There are 9 comments at the moment, we would love to hear your opinion too.

  1. To right !!
    They should be at least level 4 the same as us and they should be made to pay for the exams out of their own pockets (like us) and prepare for them in thier own time (like us).

    The ability to bend down and tie your shoe lace is the kind or training they have been given so far.

    I feel a McDonalds joke comming on !!

  2. Too late if the FSA had qualified staff then RDR would never have been envisaged. The staff in Canary Wharf are all tick box mentality.If the staff have to be qualified then no one would work for the regulator it would be too hard for them to learn what the real world is like.

  3. How about the FOS? They don’t even apply common sense when when making their decisions to uphold complaints!!

  4. Hello Playmates!

    Ha, ha, ha! Gasp! Ha, ha, ha! Gasp! Ha, ha, ha! Gasp! Ha, ha, ha! Gasp! Ha, ha, ha! Gasp! Ha, ha, ha! Gasp! Ha, ha, ha! Gasp! Ha, ha, ha! Gasp! Ha, ha, ha! Gasp! Ha, ha, ha! Gasp! Short intake of breath. Ha, ha, ha! Gasp! Ha, ha, ha! Gasp! Ha, ha, ha! Gasp! Ha, ha, ha! Gasp!

    Of course the FSA is doing all this damage – they’re not qualified to run a pub, let alone a regulator.

    Love

    Larrykins xxxx

  5. Make them all take the level 4 route, RO1-RO6 which they have to pay for themselves and let’s see how many stay with the regulator. After all, that is only fair, that the people who have cost us so much money and time, have to suffer the same indignities.

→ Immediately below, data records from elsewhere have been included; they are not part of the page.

DFT results

With TASK, we obtain for Be2SnSiAs4 [I-4, No. 82] (-0.8% isotropic strain within the (110) plane) a theoretical band-gap energy of 1.16 eV.

With HSE06@PBE, we obtain for MgZnO2 [P-4m2] a theoretical band-gap energy of 3.74 eV. When Mg0.5Zn0.5O (alloy) is measured, the band gap is 4.5 eV (film, metastable solid solution).

Calculations on Sb2GeO5 [Cmc21, No. 36] with HSE06 yield a theoretical band-gap energy of 3.61 eV.

With HSE06, we obtain for kesterite-type Ag2ZnGeS4 a theoretical band-gap energy of 2.17 eV. Experiment gives Ag2ZnGeS4 (phase not stated) a band gap of 2.5 eV (powder).

Calculations on LaMnRuP2 [I-4m2, No. 119] with HSE06 yield a theoretical band-gap energy of 0.00 eV.

Calculations on Cu3Al3SeS5 [P31m, No. 157] with r2SCAN (remark: doubtful: the gap is so narrow that the bands may be crossed or inverted) yield a theoretical band-gap energy of 0.14 eV.

Calculations on Hf2AlN [C2/m, No. 12] with HISS yield a theoretical band-gap energy of 0.00 eV.

Calculations on Hg3Sb2I2 [P-1, No. 2] with HSE06+D3(BJ) yield a theoretical band-gap energy of 0.00 eV.

With r²SCAN50, we obtain for SrIn2I4 [C2/m, No. 12] a theoretical band-gap energy of 4.81 eV.

With HSE06, we obtain for Cd4N2BrI [R-3m, No. 166] a theoretical band-gap energy of 0.00 eV.

With LDA, we obtain for AuBiF4 [I41/amd, No. 141] a theoretical band-gap energy of 1.60 eV.

With GAM, we obtain for Ba3Ca2SnS6 [C2, No. 5] a theoretical band-gap energy of 2.25 eV.

Calculations on In2PSb [R3m, No. 160] with HISS yield a theoretical band-gap energy of 0.26 eV.

Calculations on MgZrCo4 [F-43m] with PBEsol yield a theoretical band-gap energy of 0.00 eV.

With HSE06, we obtain for Sr2STe [R-3m, No. 166] a theoretical band-gap energy of 2.43 eV.

With PBEsol+SOC, we obtain for Hf2Ti2CN [Cmmm] a theoretical band-gap energy of 0.00 eV.

With HSE06, we obtain for Ca2Mn3As2O2 [I-4m2, No. 119] a theoretical band-gap energy of 0.00 eV.

With OFR2, we obtain for Ti6BAs2 [P-62m, No. 189] a theoretical band-gap energy of 0.00 eV.

With HSE06, we obtain for Ti4InSnC2 [P-6m2, No. 187] a theoretical band-gap energy of 0.00 eV.

Calculations on Au2InSn3 [P-4m2, No. 115] with HSE06 yield a theoretical band-gap energy of 0.00 eV.

Calculations on potassium hydride [Pm-3m, No. 221] (constrained to the RbH lattice) with HSE06 yield a theoretical band-gap energy of 2.93 eV.

With HSE06, we obtain for CdGaSbTe [R3m] a theoretical band-gap energy of 0.72 eV.

With HSE06, we obtain for Zr2PdPtCu2In2 [P-4m2] a theoretical band-gap energy of 0.00 eV.

With LDA, we obtain for NaTe [C2/m, No. 12] (remark: doubtful: the gap is so narrow that the bands may be crossed or inverted) a theoretical band-gap energy of 0.04 eV.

    Oh I forgot, we have to pay for everything now don’t we ?

    How could any regulatory body even conceive of employing staff who deal with advisers and advising firms, who cannot achieve level 4 and for more complex supervision, level 6.

    As for McDonalds jokes, don’t even think about it, those people had to be properly trained and accredited to prepare and cook food. These numpties couldn’t boil an egg without having a tick list of what to do.

    One has to be agog at the gall of a regulatory body, who doesn’t train its staff properly, so that they understand what products are, what they are designed to do, how the financial planning process works and how a recommendation should be constructed.

    And Now they want us to pay for their “training”

    I wonder how it would work.

    Mr Candidate, we have to ensure you have sufficient knowledge of financial services to pursue your supervisory role. Question – Do you have a bank account ? Answer – Yes.

    Job done, you can be a supervisor.

  6. It’d no doubt be pointless to highlight the asymmetry of the argument; not all regulators regulate advisers, and the skill set to investigate and judge is different to that required to advise clients.

  7. Probably less than 100 staff look after regulated advice at the FSA, the vast majorty of the remainder are prob economists, accountants, lawyers etc who are qualified through the roof.

  8. @Adam Smith
    If I wanted a solicitor to assess another solicitors work, I would expect him to know how to do the work in the first place.

  9. Dan Clayden says: “There is going to be a cost involved and it will be passed on to the industry so it should be consulted on. There is no demand for it. The regulator’s job is to set rules and make sure we adhere to them, and I don’t think the staff need an external set of exams to be able to do it.”